In my experience the acid will not erase grit marks significantly. I also think trying to leave a blade in acid long enough to do so would be harmful to the blade. A good etch MAY cover or reduce a small visible abnormality (stray mark etc) but I do not see it working for grit to the point that it will come close to a hand sanded blade which I am assuming you are trying to avoid doing. I once left a bird knife in white vinegar for a week and it ruined the blade completely. If you want a decent finish without hand sanding I would look into media blasting, though I have not done so myself.
 
If you're referring to a machine/grinder finish to those grits..... no, in fact generally the opposite happens.... scratch marks that were minimally visible before etching will "jump" out, and be 10X more visible.
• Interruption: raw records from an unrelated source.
Simulation summary

Calculations on cubic HfCo [Pm-3m, #221] (using the TiCo cell parameters) with MACE-MPA-0 (machine-learned potential) (remark: without LO-TO splitting) yield an ω_max(Γ) of 212 cm-1.
Calculations on tetragonal KNiF3 [P4/mmm, #123] (pressure: 1.5 GPa) with r2SCAN yield a net spin moment of 0.0 μB per atom.
With rSCAN, we obtain for orthorhombic Ti2MoWCN [Imm2, #44] ((001)-plane biaxial strain: +1.5%) a N(E) within ~0.2 eV of EF of 0.791 states/eV per atom, a strain energy of 8.091 meV/atom and an average in-plane normal stress (+ tensile, − compressive) of 6.274 GPa.
Calculations on AuCuIn2Sn6 [C2] with PET-OMat-S (machine-learned potential) yield a lowest zone-center optical phonon frequency (negative if imaginary) of 37.56 cm-1.
With PBEsol, we obtain for cubic Cr3Si [Fm-3m, #225] an a-axis length of 5.651 angstrom, a ρ of 6.776 g/cm³, an average nearest-neighbour interatomic distance of 2.447 angstrom, a shortest Cr nearest-neighbour distance of 2.447 angstrom and a first-shell Cr bond distance (max.) of 2.447 angstrom. Measurements on Cr3Si (A15, Pm-3n) find a density of 6430 kg/m³.
Calculations on orthorhombic Al4PAs2Sb [Pmm2, #25] (+2.4% [100] uniaxial strain) with HSE06@PBE yield a calculated band gap of 1.4 eV.
Calculations on tetragonal CuIn2SbS2 [I-4m2, #119] with PBEsol yield a lowest zone-center optical phonon frequency (negative if imaginary) of 32.03 cm-1.
Calculations on monoclinic HfPdSe2Te2 [Pm, #6] with LDA (remark: doubtful: it includes the strain energy of another functional's geometry) yield a heat of formation of -0.6 eV/atom.
Calculations on tetragonal VMoC2 [P4/mmm, #123] with PET-MAD-S 1.6 (machine-learned potential) (remark: without LO-TO splitting) yield an ω_max(Γ) of 562 cm-1.
Calculations on CdZnTe2 [P3m1] (+1% biaxial strain in the (0001) plane) with BLYP yield an average volume per atom of 36 Å3/atom.
Calculations on MgO with LAK yield a compression modulus of 171 GPa. When it is measured, the bulk modulus is 160 GPa (NaCl-type cubic, powder, 300 K, synchrotron XRD in diamond-anvil cell).
With PBE, we obtain for LuTaO4 [P-4m2] (remark: doubtful: it includes the strain energy of another functional's geometry) a heat of formation of -3.1 eV/atom.
With r2SCAN, we obtain for tetragonal PbCuSe2 [P4/mmm, #123] an a-axis length of 4.079 angstrom, a c of 5.580 angstrom, a ρ of 7.666 g/cm³ and an average nearest-neighbour interatomic distance of 2.790 angstrom.
With WC, we obtain for tetragonal VNbO4 [P-4m2, #115] (remark: doubtful: it includes the strain energy of another functional's geometry) a heat of formation of -2.4 eV/atom.
Calculations on rhombohedral Co3Pd [R-3m, #166] with EAM (force field) yield a GH of 59.47 GPa, a Hill-averaged Young's modulus of 160.4 GPa, an elastic modulus C11 of 275.8 GPa, an elastic modulus C12 of 135.2 GPa, an elastic modulus C13 of 117.9 GPa and an elastic modulus C33 of 298.0 GPa.
With PBE+U, we obtain for monoclinic EuGdBr5 [C2/c, #15] an a-axis length of 5.825 angstrom, a lattice parameter b of 20.11 angstrom, a c of 7.221 angstrom and a ∠(a, c) of the conventional cell of 95.00 degrees.
With revTPSS, we obtain for tetragonal BAlN2 [P-4m2, #115] a calculated band gap of 3.0 eV.
With PET-OMat-S (machine-learned potential), we obtain for hexagonal Ni2Mo [P63/mmc, #194] an elastic modulus C44 of 96.87 GPa, a Poisson's ratio (Hill) of 0.304, an isotropic aggregate VP of 6.183 km s⁻¹, a speed of sound (shear waves, polycrystal) of 3.283 km s⁻¹ and a ΘD (elastic) of 474.9 K.
Calculations on orthorhombic Mg2Cu3O5 [Imm2, #44] with r2SCAN yield an a-axis length of 3.209 angstrom, a lattice parameter b of 15.78 angstrom, a c of 4.516 angstrom, a ρ of 4.636 g/cm³ and an average nearest-neighbour interatomic distance of 1.934 angstrom.
Calculations on tetragonal VIr ((001)-plane biaxial strain: +1.5%) with PET-OMat-S (machine-learned potential) yield a strain energy of 7.281 meV/atom and an average in-plane normal stress (+ tensile, − compressive) of 5.717 GPa.
Calculations on MnHgSSe [P3m1] with MACE-MPA-0 (machine-learned potential) yield an elastic modulus C44 of 9.07 GPa, a Poisson's ratio (Hill) of 0.389, an isotropic aggregate VP of 3.175 km s⁻¹, a speed of sound (shear waves, polycrystal) of 1.352 km s⁻¹ and a ΘD (elastic) of 152.2 K.
With PBEsol, we obtain for YScAlN3 [C2/m] (remark: doubtful: the gap is so narrow that the bands may be inverted) a me* of 0.18 m₀.
Calculations on monoclinic In2Sb2S3Te3 [Cm, #8] with PET-OMat-S (machine-learned potential) yield a heat of formation of -0.2 eV/atom.
With MACE-MPA-0 (machine-learned potential), we obtain for tetragonal Mn6ZnSnC2 [P4/mmm, #123] a compression modulus of 127 GPa.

Now, that being said, a good hand finish is another story.... generally, with 400 grit, unless you hand sand until the paper is so worn out it's slick, the scratches will usually be accentuated by etching. 600 grit will create a smoother finish once etched, provided you pay close attention, and remove ALL of what I call "shadow scratches"....... these are scratches that only become visually evident when you shift the sanded blade around, under a strong light.... and then the surface distortion in the finished surface reveals the "shadow scratches". Whenever I etch any blade, it gets dipped for about a count of 10, withdrawn and examined..... any scratches that need further sanding will be evident. The caution here is to NOT ignore any scratches you see after that initial quick etch.....if left, the etch will only accentuate them.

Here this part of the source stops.